Going down the listing below, print exactly each line from the one with "Task: estimate the HSE06 hybrid DFT result for Ce(TeO₃)₂" up to and including the one with "Answer: calculated band gap 6.93 eV", and skip the rest.

◆ Records to use
--------------------------------

Simulation summary

Q: What does r2SCAN meta-GGA give for LuRe2BC [Cmcm]?
A: The calculated band gap is 0.00 eV.

Q: What does HSE06 hybrid DFT give for chalcopyrite zinc silicon arsenide?
A: The calculated band gap is 1.75 eV.
In experiments on it, the band gap is 1.7 eV.

Task: estimate the HSE06+D3 result for Cu₄TiS₄ [No. 121].
Answer: calculated band gap 2.40 eV

Task: estimate the HSE06 hybrid DFT result for Hf₂As₂S₇ [No. 6].
Answer: calculated band gap 1.38 eV

Task: estimate the r2SCAN+rVV10 result for CsC₆ [No. 166].
Answer: calculated band gap 0.00 eV

Task: estimate the HSE06 hybrid DFT result for Ce(TeO₃)₂ [No. 14].
Answer: calculated band gap 2.73 eV

Task: estimate the r2SCAN meta-GGA result for K₂Na₃La₃O₇ [No. 160].
Answer: calculated band gap 2.26 eV

Task: estimate the HSE06 hybrid DFT result for TlAl₂PS₂ [No. 115].
Answer: calculated band gap 2.27 eV

Task: estimate the HSE06 hybrid DFT result for CsK₂BN₂ [No. 139].
Answer: calculated band gap 3.09 eV

Q: What does r2SCAN meta-GGA give for Zr₂Cu₄As₅ [No. 139]?
A: The calculated band gap is 0.00 eV.

Q: What does DD-r2SCANH with spin-orbit coupling give for SrHgO2 [R-3m]?
A: The calculated band gap is 5.15 eV.

Task: estimate the DD-r2SCANH result for LiSi₂BO₆ [No. 5].
Answer: calculated band gap 10.35 eV

Q: What does HSE06 hybrid DFT give for Na₂ZnGeO₄ [No. 7]?
A: The calculated band gap is 4.56 eV.

Task: estimate the DFT (PBE) result for La₂InGe₂ [No. 127].
Answer: calculated band gap 0.00 eV

Task: estimate the r2SCAN+rVV10 result for pyrite-type platinum diphosphide [No. 205].
Answer: calculated band gap 1.37 eV

Task: estimate the DD-r2SCANH with spin-orbit coupling result for Sr2InTaO6 [P21/c].
Answer: calculated band gap 6.93 eV
Experimentally, it has a band gap of 3.84 eV (powder, diffuse reflectance).

Task: estimate the DD-r2SCANH with spin-orbit coupling result for BaBr₂·H₂O [No. 11].
Answer: calculated band gap 7.14 eV

Q: What does r2SCAN meta-GGA give for lithium magnesium orthosilicate [No. 14]?
A: The calculated band gap is 5.58 eV.

Q: What does r2SCAN+rVV10 give for HgCdO2 [C2/m]?
A: The calculated band gap is 1.05 eV.

Task: estimate the r2SCAN meta-GGA result for Cu3As [P63/mmc].
Answer: calculated band gap 0.00 eV

Task: estimate the DD-r2SCANH with spin-orbit coupling result for alpha-Zn2V2O7 [C2/c].
Answer: calculated band gap 4.98 eV

Q: What does r2SCAN+rVV10 give for H2Si2O3 [P321]?
A: The calculated band gap is 7.10 eV.

Q: What does HSE06 hybrid DFT give for ZrNCl [R-3m]?
A: The calculated band gap is 2.73 eV.
Experiment gives ZrNCl (R-3m) a band gap of 2.5 eV.

Q: What does r2SCAN meta-GGA give for neodymium magnesium titanate [No. 148] (remark: 4f levels left out)?
A: The calculated band gap is 3.76 eV.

--------------------------------

◆ Exercise output
Task: estimate the HSE06 hybrid DFT result for Ce(TeO₃)₂ [No. 14].
Answer: calculated band gap 2.73 eV

Task: estimate the r2SCAN meta-GGA result for K₂Na₃La₃O₇ [No. 160].
Answer: calculated band gap 2.26 eV

Task: estimate the HSE06 hybrid DFT result for TlAl₂PS₂ [No. 115].
Answer: calculated band gap 2.27 eV

Task: estimate the HSE06 hybrid DFT result for CsK₂BN₂ [No. 139].
Answer: calculated band gap 3.09 eV

Q: What does r2SCAN meta-GGA give for Zr₂Cu₄As₅ [No. 139]?
A: The calculated band gap is 0.00 eV.

Q: What does DD-r2SCANH with spin-orbit coupling give for SrHgO2 [R-3m]?
A: The calculated band gap is 5.15 eV.

Task: estimate the DD-r2SCANH result for LiSi₂BO₆ [No. 5].
Answer: calculated band gap 10.35 eV

Q: What does HSE06 hybrid DFT give for Na₂ZnGeO₄ [No. 7]?
A: The calculated band gap is 4.56 eV.

Task: estimate the DFT (PBE) result for La₂InGe₂ [No. 127].
Answer: calculated band gap 0.00 eV

Task: estimate the r2SCAN+rVV10 result for pyrite-type platinum diphosphide [No. 205].
Answer: calculated band gap 1.37 eV

Task: estimate the DD-r2SCANH with spin-orbit coupling result for Sr2InTaO6 [P21/c].
Answer: calculated band gap 6.93 eV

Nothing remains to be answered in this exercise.